# Using BNN to Implement an Image Classification Application

[![View Source On Gitee](https://mindspore-website.obs.cn-north-4.myhuaweicloud.com/website-images/master/resource/_static/logo_source_en.svg)](https://gitee.com/mindspore/docs/blob/master/docs/probability/docs/source_en/using_bnn.md)

Deep learning models have a strong fitting capability, while Bayesian theory has a good explainable capability. MindSpore Deep Probability Programming combines deep learning and Bayesian learning. By setting the network weight to distribution, introducing hidden space distribution, etc., the distribution can be sampled forward propagation, which introduces uncertainty and enhances The robustness and interpretability of the model are improved.

This chapter will introduce in detail the application of Bayesian neural network in deep probabilistic programming on MindSpore.
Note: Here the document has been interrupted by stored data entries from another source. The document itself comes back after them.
Surrogate-model predictions for real and hypothetical materials:

## Sn2Sc6B(111) (Fm-3m)
ML-r²SCAN results
E_surf: 1.20 J/m^2

## film of orthorhombic AgCu2PS4 (010) on cubic TbNiSb (110)
ML-r2SCAN+rVV10 with HSE06 band edges results
remark: 4f levels left out
barrier height for holes going from the film to the substrate: -1.02 eV

## Ba2YTaO6 (barium yttrium tantalate) (I4/m)
ML-r²SCAN results
r2SCAN electronic dielectric constant: 4.27

## amorphous Mg24.3Si14.7La2.9O58.1
ML-r²SCAN results
remark: a learned potential made the glass
predicted E_g including tail states: 4.18 eV

## Mg3Hf4Co4Au3Sb7 (R3)
ML-r²SCAN results
shear modulus G: 63 GPa

## monolayer WSe2 on Cu(111)
ML-r2SCAN+rVV10 with HSE06 band edges results
remark: this method failed a lab check
electron injection barrier: 0.65 eV

## GaN (gallium(III) nitride) (Amm2), (001) face
ML-r²SCAN results
VBM depth below vacuum: 5.96 eV

## CuPt(210) (Pm-3m)
ML-r²SCAN results
electron work function: 5.02 eV

## TaFeAg (Pnma), neutral Ag vacancy, Ag-rich
ML-r²SCAN results
E_f: 1.00 eV

## Co2La8Ca(201) (C2/m)
ML-r²SCAN results
electron work function: 2.69 eV

## Rb4K7CsH12 (Pm)
ML-r2SCAN+rVV10 results
hole effective mass: 2.02 m_e

## AlAu6Se2 (C2)
ML-r²SCAN results
bulk modulus B: 69 GPa

## amorphous La14.4Al12.9Si9.1Ti1.5O62.1
an ML model of a learned potential results
density (d): 4.27 g cm⁻³

## NiZn2Al4Sm2RbSe12 (Pna21)
ML-r²SCAN results
hole effective mass: 8.4 m_e

## Pt9Fe2Mg(113) (P4/mmm)
ML-r²SCAN results
electron work function: 5.06 eV

## C15H21Br3 (R3)
ML-HSE results
predicted electronic band gap: 5.24 eV

## film of monoclinic Y2MoO6 (010) on orthorhombic TlF3 (010)
ML-r2SCAN+rVV10 with HSE06 band edges results
barrier height for holes going from the film to the substrate: 2.42 eV

## Ga3Co4Ge (P4/mmm)
ML-r²SCAN results
E_f: -0.11 eV atom⁻¹

## Rh3S8 (R-3)
ML-r²SCAN results
E_f: -0.50 eV atom⁻¹

## GeTe (germanium monotelluride) (Pnma), (100) face
ML-r2SCAN+D3 results
VBM depth below vacuum: 4.54 eV

## a-Si0.6Hf0.4O2/Ge heterojunction
ML-r2SCAN with hybrid band edges results
remark: a learned potential made the glass; this method failed a lab check
conduction band offset (barrier for electrons): 3.72 eV

## Pd3Cu on amorphous SiO2
ML-r²SCAN results
remark: a learned potential made the glass; this method failed a lab check
effective work function (EWF): 4.73 eV

## amorphous GeTeSe (atomic ratio Ge:Te:Se = 17:71:12)
ML-r2SCAN with HSE06's shift results
remark: a learned potential made the glass; this method failed a lab check
predicted band gap energy by the Tauc method: 0.68 eV

## amorphous Hf29W3.2O67.7
ML-r2SCAN+rVV10 results
remark: a learned potential made the glass
E-modulus: 129 GPa

## InAlAs (25% In)/GaAsP (12.5% P) interface, strained to GaAs (110)
ML-HSE06 + SOC results
remark: this method failed a lab check
barrier height for electrons going from the first layer to the second layer: -0.05 eV

## Hf3CaBaO8 (C2/m)
ML-r²SCAN results
hole effective mass: 2.92 m_e

## Ge(TeO3)2 (P21/c), interstitial H
ML-r2SCAN with HSE06 band edges results
remark: further charges may be stable
acceptor ionization energy (0/−1): 4.03 eV

## In2BaSe4 (I4/m)
ML-r2SCAN+rVV10 results
conduction-band effective mass: 0.29 m_e

## amorphous Si22P5.8Y3.4Ca2.7O66.2
ML-r²SCAN results
remark: a learned potential made the glass
zero-frequency dielectric constant: 5.50

## V8AsTe (C2/m)
ML-r²SCAN results
E_f: -0.24 eV atom⁻¹

## VCu3 (I4/mmm)
ML-r²SCAN results
room-temperature resistivity: 22.5 μΩ·cm

## Sc8Ge2Sb5As8O (Fm-3m)
ML-r2SCAN+rVV10 results
E_f: -1.05 eV atom⁻¹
# A fitted model's guesses for real and hypothetical materials

Calculations on hexagonal AlIn5S9 [P63cm] with ML-r2SCAN+rVV10 yield a predicted minimum direct energy gap of 1.54 eV.
Calculations on C4O8N8Cl4 [C2] with ML-HSE06 yield a predicted minimum direct energy gap of 3.31 eV.
With ML-HSE06, we obtain for triclinic TiGa2Cs3Te6 [P1] a predicted minimum direct energy gap of 2.02 eV.
Calculations on SrCeO2I [Cmc21] with ML-r2SCAN+U yield a predicted minimum direct energy gap of 1.23 eV.
With ML-HSE06, we obtain for orthorhombic AlCo2YSr2O7 [Ima2] a predicted minimum direct energy gap of 3.24 eV.
Calculations on Sr5N2Se2 [C2/m] with ML-r2SCAN+rVV10 yield a predicted minimum direct energy gap of 1.17 eV.
With ML-r2SCAN+rVV10, we obtain for triclinic C32H30S2 [P-1] a predicted minimum direct energy gap of 1.99 eV.
Calculations on trigonal PbLi2I6 [P-31m] with ML-HSE06 yield a predicted minimum direct energy gap of 1.01 eV.
Calculations on orthorhombic CHgKN2 [P212121] with ML-r2SCAN+rVV10 yield a predicted minimum direct energy gap of 2.39 eV.
Calculations on SrScGa [P4/nmm] with ML-HSE06 yield a predicted minimum direct energy gap of 0.55 eV.
Calculations on trigonal CdB3N3F2 [P-3] with ML-HSE06 yield a predicted minimum direct energy gap of 5.19 eV.
Calculations on CoTiNbO6 [P-421m] with ML-HSE06 yield a predicted minimum direct energy gap of 2.92 eV.
With ML-r2SCAN+rVV10, we obtain for triclinic ReMo5TbSe2S6 [P1] (remark: 4f levels left out) a predicted minimum direct energy gap of 1.23 eV.
With ML-r2SCAN+rVV10, we obtain for monoclinic VRaTlS4 [P21/m] a predicted minimum direct energy gap of 1.88 eV.
Calculations on orthorhombic Ti8Li2Ra2Cs16O27 [Pma2] with ML-HSE06 yield a predicted minimum direct energy gap of 4.81 eV.
With ML-HSE06, we obtain for Cr2VBr4Cl2 [P1] a predicted minimum direct energy gap of 2.38 eV.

Learned estimates of DFT results for real and hypothetical materials

compound & space group & theory & interband ε$_{2}$ at 1.5 eV \\
\hline
LaMg$_{2}$SiGe & I4mm, tetragonal & ML-r²SCAN & 19 \\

Values estimated by a neural network for possibly hypothetical materials.

[ML-r²SCAN] ScNiIn (space group No. 189): E-modulus = 100 GPa
[ML-r²SCAN+U] CoTi11O24 (space group No. 21): E-modulus = 175 GPa
[ML-r²SCAN+U] Cu7Cr8VO32 (space group No. 2): E-modulus = 88 GPa
[ML-r²SCAN] Ge3Fe2O9 (space group R-3c): E-modulus = 255 GPa
[ML-r²SCAN] NiNb2O6 (nickel niobate) (space group No. 14): E-modulus = 193 GPa
[ML-r²SCAN+rVV10] Sr4Y3CoO4 (space group No. 164): E-modulus = 87 GPa
[ML-r²SCAN] Nb5ZnAs2 (space group No. 140): E-modulus = 262 GPa
[ML-r²SCAN+rVV10] HgCd2Te2S (space group No. 36): E-modulus = 37.4 GPa
[ML-r²SCAN] ScPdBiGa (space group R3m): E-modulus = 54 GPa
[ML-r²SCAN] RuOs3Ge4 (space group No. 229): E-modulus = 242 GPa
[ML-r²SCAN] CsKAgSb (space group No. 11): E-modulus = 19.3 GPa
[ML-r²SCAN] Ir4GaGe3 (space group No. 6): E-modulus = 174 GPa
[ML-r²SCAN] Nb2CuIr (space group I4/mmm): E-modulus = 208 GPa
[ML-r²SCAN] V2Ga2Mo2RhWAu10 (space group No. 5): E-modulus = 112 GPa
[ML-r²SCAN] CrFeGaNb (space group P-3m1): E-modulus = 180 GPa
[ML-r²SCAN] SiAgGeP3 (space group No. 156): E-modulus = 91 GPa
[ML-GGA-PBEsol] Sc3HfP4 (space group No. 194): E-modulus = 186 GPa
[ML-r²SCAN] AlF3 (space group I4132): E-modulus = 125 GPa
[ML-r²SCAN] Li5PaNiSn4O15 (space group No. 2): E-modulus = 167 GPa
[ML-r²SCAN] Tb2CuTi4O12 (space group P-1): E-modulus = 164 GPa
[ML-r²SCAN] Ca2Fe2TaN5 (space group P-421m): E-modulus = 119 GPa
[ML-r²SCAN] Sc6SnSe2As3 (space group C2/m): E-modulus = 129 GPa
[ML-r²SCAN+U] Sc2FeTlO4 (space group No. 13): E-modulus = 129 GPa
[ML-r²SCAN] TaCr5Ga2 (space group No. 115): E-modulus = 235 GPa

Compound, Symmetry, System, Functional, Remark, Result
V3LaO7, P-1, -, ML-r²SCAN+U, -, formation energy per atom -2.85 eV atom⁻¹
AlSb/Si0.09375Ge0.84375Sn0.0625 on InP(001), -, -, ML-HSE06+SOC, this method failed a lab check, valence band offset of the first layer with respect to the second layer -0.28 eV
Al3Pd, P63/mmc, "neutral vacant aluminum site, Al-rich conditions", ML-r²SCAN, -, defect formation energy 0.36 eV
melt-quenched amorphous Si21.6Y12Ti1.8O64.7, -, -, ML-r²SCAN, a learned potential made the glass, ΔE_f -3.23 eV atom⁻¹
"Pt2Te3 (0001) [R-3m]/Na3OCl (100) [Pm-3m] interface, coincidence cell 3", -, -, ML-r²SCAN+rVV10, this method failed a lab check, work of separation 0.48 J m-2
BaSb2O6, P-31m, -, ML-HSE06, -, high-frequency relative permittivity 3.13
GeNb4Ga7(21-31) surface, R3, -, ML-r²SCAN, -, E_surf 1.61 J m-2
"melt-quenched amorphous Y–Ti–O–N (32.4 at.% Y, 7.6 at.% Ti, 52.2 at.% O and 7.8 at.% N)", -, -, ML-r²SCAN, a learned potential made the glass, static dielectric constant 20.6
Ru2Fe10Ti12La3Ca, Immm, -, "ML-r²SCAN, quasi-harmonic to first order", -, direction-averaged linear expansion coefficient α_L(300 K) computed with the r2SCAN functional 9.1 10⁻⁶/K
Ac(IO3)3·2H2O, P-1, -, ML-r²SCAN+rVV10, -, formation energy per atom -1.11 eV atom⁻¹
CuPd (110) in contact with ZnF2 (100), -, -, ML-r²SCAN+rVV10, this method failed a lab check, work of separation 0.62 J m-2
TiAgRbF6, P312, -, ML-HSE06, -, estimated band-gap energy 4.62 eV
"Hg0.625Cd0.375S0.125Te0.875/Hg0.375Cd0.625S0.25Te0.75 heterojunction, (110) orientation, at the in-plane lattice constant of CdS0.1875Te0.8125", -, -, ML-HSE06+SOC, this method failed a lab check, conduction band offset of the second layer with respect to the first layer 0.14 eV
amorphous SiO2/HfO2 with an oxide layer of 50% Hg and 50% W, -, -, ML-r²SCAN, a learned potential made the glass; this method failed a lab check; the HfO2 is largely crystalline, V_th shift -0.659 V
Sb3PS6(10-2) surface, P21/m, from the bulk band edges, ML-HSE06, -, VBM depth below vacuum 5.62 eV
melt-quenched amorphous Sn28.6Ge4Zn1O66.3, -, -, ML-r²SCAN+rVV10, a learned potential made the glass, volumetric mass density 6.31 g/cm³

crystal	space group	functional	ρλ [×10⁻¹⁶ Ω m²]
Sc2AuPt	P21/m	ML-r²SCAN	15.3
Machine-learning estimates for real and hypothetical materials:

ML-r²SCAN predicts that ScRhIrPd in F-43m, no. 216 has an Im ε_inter at ħω = 2 eV of 18.3.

Formula & Functional & Remark & n-type barrier height [eV] \\
\hline
Pt$_{5}$Ga$_{3}$ on top of AlGaN$_{2}$(0001) & ML-r2SCAN with HSE06 band edges & this method failed a lab check & 2.1 \\
ScSb on top of c-BN(110) & ML-r2SCAN with HSE06 band edges & this method failed a lab check & 2.8 \\
SrVO$_{3}$ on top of c-BN(001) & ML-r2SCAN with HSE06 band edges & this method failed a lab check & 4.2 \\
Ni4B3 on ZnO(0001) & ML-r2SCAN with HSE06 band edges & this method failed a lab check & -0.3 \\
In on top of β-Ga$_{2}$O$_{3}$(010) & ML-r2SCAN with HSE06 band edges & this method failed a lab check & 0.8 \\
Zr$_{2}$Rh on top of GaP(100) & ML-r2SCAN with HSE06 band edges & this method failed a lab check & 1.0 \\
YRh$_{2}$ on top of CdS(0001) & ML-r2SCAN with HSE06 band edges & this method failed a lab check & -0.4 \\
NiSi on top of 3C-SiC(100) & ML-r2SCAN with HSE06 band edges & this method failed a lab check & 0.5 \\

Neural-network predictions for materials that may not exist (not calculations):

ML-r2SCAN+rVV10 gives In12Bi3Sb (space group P4/mmm, #123) an imaginary part of the relative permittivity at 633 nm of 22.5.

ML-r2SCAN meta-GGA predicts that Ca3WNp2C6 (space group C2/m, #12) has an atomisation energy per atom of 6.00 eV per atom.

ML-r2SCAN meta-GGA gives Al5Cu20Si3 (space group C2/m, #12) an Im ε_inter at ħω = 2 eV of 12.6.

ML-r2SCAN meta-GGA gives Ir9S17 (space group P31, #144) an atomisation energy per atom of 4.87 eV per atom.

# A fitted model's guesses for known or invented materials

| formula | functional | remark | mass density [g cm⁻³] |
|---|---|---|---|
| amorphous Hf67Lu23La10 oxide | ML-r²SCAN+rVV10 | a learned potential made the glass | 9.1 |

Q: What does ML-r2SCAN+rVV10 give for a-Ga₀.₃₂Si₀.₄₅Te₀.₂₃ (remark: a learned potential made the glass)?
A: The mass density is 4.40 g/cc.

Task: estimate the ML-r2SCAN+rVV10 result for a-SiAlScOxNy (Si:Al:Sc = 63:20:17, O:N = 48:52) (remark: a learned potential made the glass).
Answer: mass density 3.04 g/cc

Q: What does ML-r2SCAN+rVV10 give for a-AlScSiOxNy (Al:Sc:Si = 46:28:26, O:N = 82:18) (remark: a learned potential made the glass)?
A: The mass density is 3.16 g/cc.

Q: What does ML-r2SCAN+rVV10 give for a-Ge₀.₆₁Ta₀.₁₆Ti₀.₁₃Zr₀.₁O₂.₀₈ (remark: a learned potential made the glass)?
A: The mass density is 4.56 g/cc.

Task: estimate the ML-DFT-r2SCAN result for a-Zr₀.₄₅Si₀.₅₅ (remark: a learned potential made the glass).
Answer: mass density 5.26 g/cc

Q: What does ML-r2SCAN+rVV10 give for amorphous Se44Ge37Si14Sc5 oxide (remark: a learned potential made the glass)?
A: The mass density is 3.82 g/cc.

Task: estimate the ML-r2SCAN+rVV10 result for amorphous Sn16In12Ge17Te55 (at.%) (remark: a learned potential made the glass).
Answer: mass density 5.80 g/cc

Q: What does ML-r2SCAN+rVV10 give for a-Lu₀.₄₇Ta₀.₂₈Zr₀.₁₉Y₀.₀₆O₁.₈₇₅ (remark: a learned potential made the glass)?
A: The mass density is 8.06 g/cc.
Estimates, from a fitted model

For each compound: ML-estimated band gap [eV]; ML-estimated total thermal conductivity [W/(cm K)]
Cu2GeTe2.38S0.62 is 0.51 0.0143
Cl6FeK2Na is 2.2 0.0134
Ag2CdGeS3.66Se0.34 is 2.1 0.00481
Sm0.96Y0.04O1.4H0.2 is 4.4 0.0167
CaMg3Ti0.04C3.96O12 is 5.5 0.0426
As6Si2Sr5 is 1.2 0.0152
orthorhombic La2O4Sr (space group #62) is 5.0 0.0191
In4PbTe3 is 0.31 0.079
CsOPrSe is 3.2 0.0140
SnV2O6F2 is 2.8 0.0301
AsO4Sc is 5.6 0.093
KO8PrW2 is 4.2 0.0254
C0.05Si0.95 is 1.0 0.357
Ba4Bi3ClO8 is 3.1 0.0109
DyFe2GdO6 is 2.0 0.0376
NbO7RbTe2 is 3.7 0.0112
hexagonal Al0.79Ga0.21N (space group #186) is 5.3 0.310
Cu0.85Ag0.15AlBr4 is 4.3 0.0062
Bi14Ni5O26 is 2.4 0.0164
DySi66 is 0.9 0.310
Ca3Si0.27Ge0.73O is 0.8 0.0137
Nd8Sb2Se15 is 1.3 0.0073
Rb4SnTe3 is 2.0 0.0070
SrGe0.86Y0.14O2.975 is 5.0 0.0222
MoSe0.3S1.7 is 1.8 0.388
Ca3O8ReSe3 is 2.9 0.0180
Ag8Se6Si is 1.1 0.00247
CaB5.7P0.3 is 1.3 0.193
CsInSe3 (space group P21/c) is 2.0 0.0051
KLi2S5SrV is 2.1 0.0121
NiRbS3Zr is 0.9 0.0121
CeKSSe is 2.3 0.0175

At the ML-r2SCAN meta-GGA level, orthorhombic La2PtGe3 (space group Pmm2) shows an electrical resistivity at 300 K of 68 uOhm cm. At the ML-r2SCAN meta-GGA level, tetragonal Ti4CuCd (space group P4/mmm) shows an electrical resistivity at 300 K of 37 uOhm cm. At the ML-r2SCAN meta-GGA level, ZrTi7N8 (space group Fm-3m) shows an electrical resistivity at 300 K of 21 uOhm cm. According to ML-r2SCAN meta-GGA, ScV5C4 (space group C2/m) has an electrical resistivity at 300 K of 81 uOhm cm.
# Machine-learning estimates for materials that may not exist (not calculations)

With ML-r²SCAN+rVV10, we obtain for a-Sn42As35P23 (at.%) (remark: a learned potential made the glass) a Young's modulus of 43.4 GPa.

A fitted model's guesses (not first-principles results)

Rb3TlAt4 [R-3m] | ML-r2SCAN+rVV10 shifted to the HSE06 gap | estimated onset above band gap 0.074 eV
SnAsF5 [Cc] | ML-r2SCAN shifted to the HSE06 gap | estimated onset above band gap 0.153 eV
MgSnI4 [P-3m1] | ML-r2SCAN+rVV10 shifted to the HSE06 gap | estimated onset above band gap 0.322 eV
K2PbIn2Cl6 [C2/m] | ML-r2SCAN+rVV10 shifted to the HSE06 gap | estimated onset above band gap 0.135 eV
Li2PuAt6 [Fm-3m] | ML-r2SCAN+rVV10 shifted to the HSE06 gap | estimated onset above band gap 0.141 eV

Before starting to practice, make sure that you have correctly installed MindSpore 0.7.0-beta and above.

> This example is for the GPU or Atlas training series platform. You can download the complete sample code from <https://gitee.com/mindspore/mindspore/tree/master/tests/st/probability/bnn_layers>.  
> BNN only supports GRAPH mode now, please set `set_context(mode=GRAPH_MODE)` in your code.

## Using BNN

BNN is a basic model composed of probabilistic model and neural network. Its weight is not a definite value, but a distribution. The following example describes how to use the `bnn_layers` module in MDP to implement a BNN, and then use the BNN to implement a simple image classification function. The overall process is as follows:

1. Process the MNIST dataset.
2. Define the Bayes LeNet.
3. Define the loss function and optimizer.
4. Load and train the dataset.

## Environment Preparation

Set the training mode to graph mode and the computing platform to GPU.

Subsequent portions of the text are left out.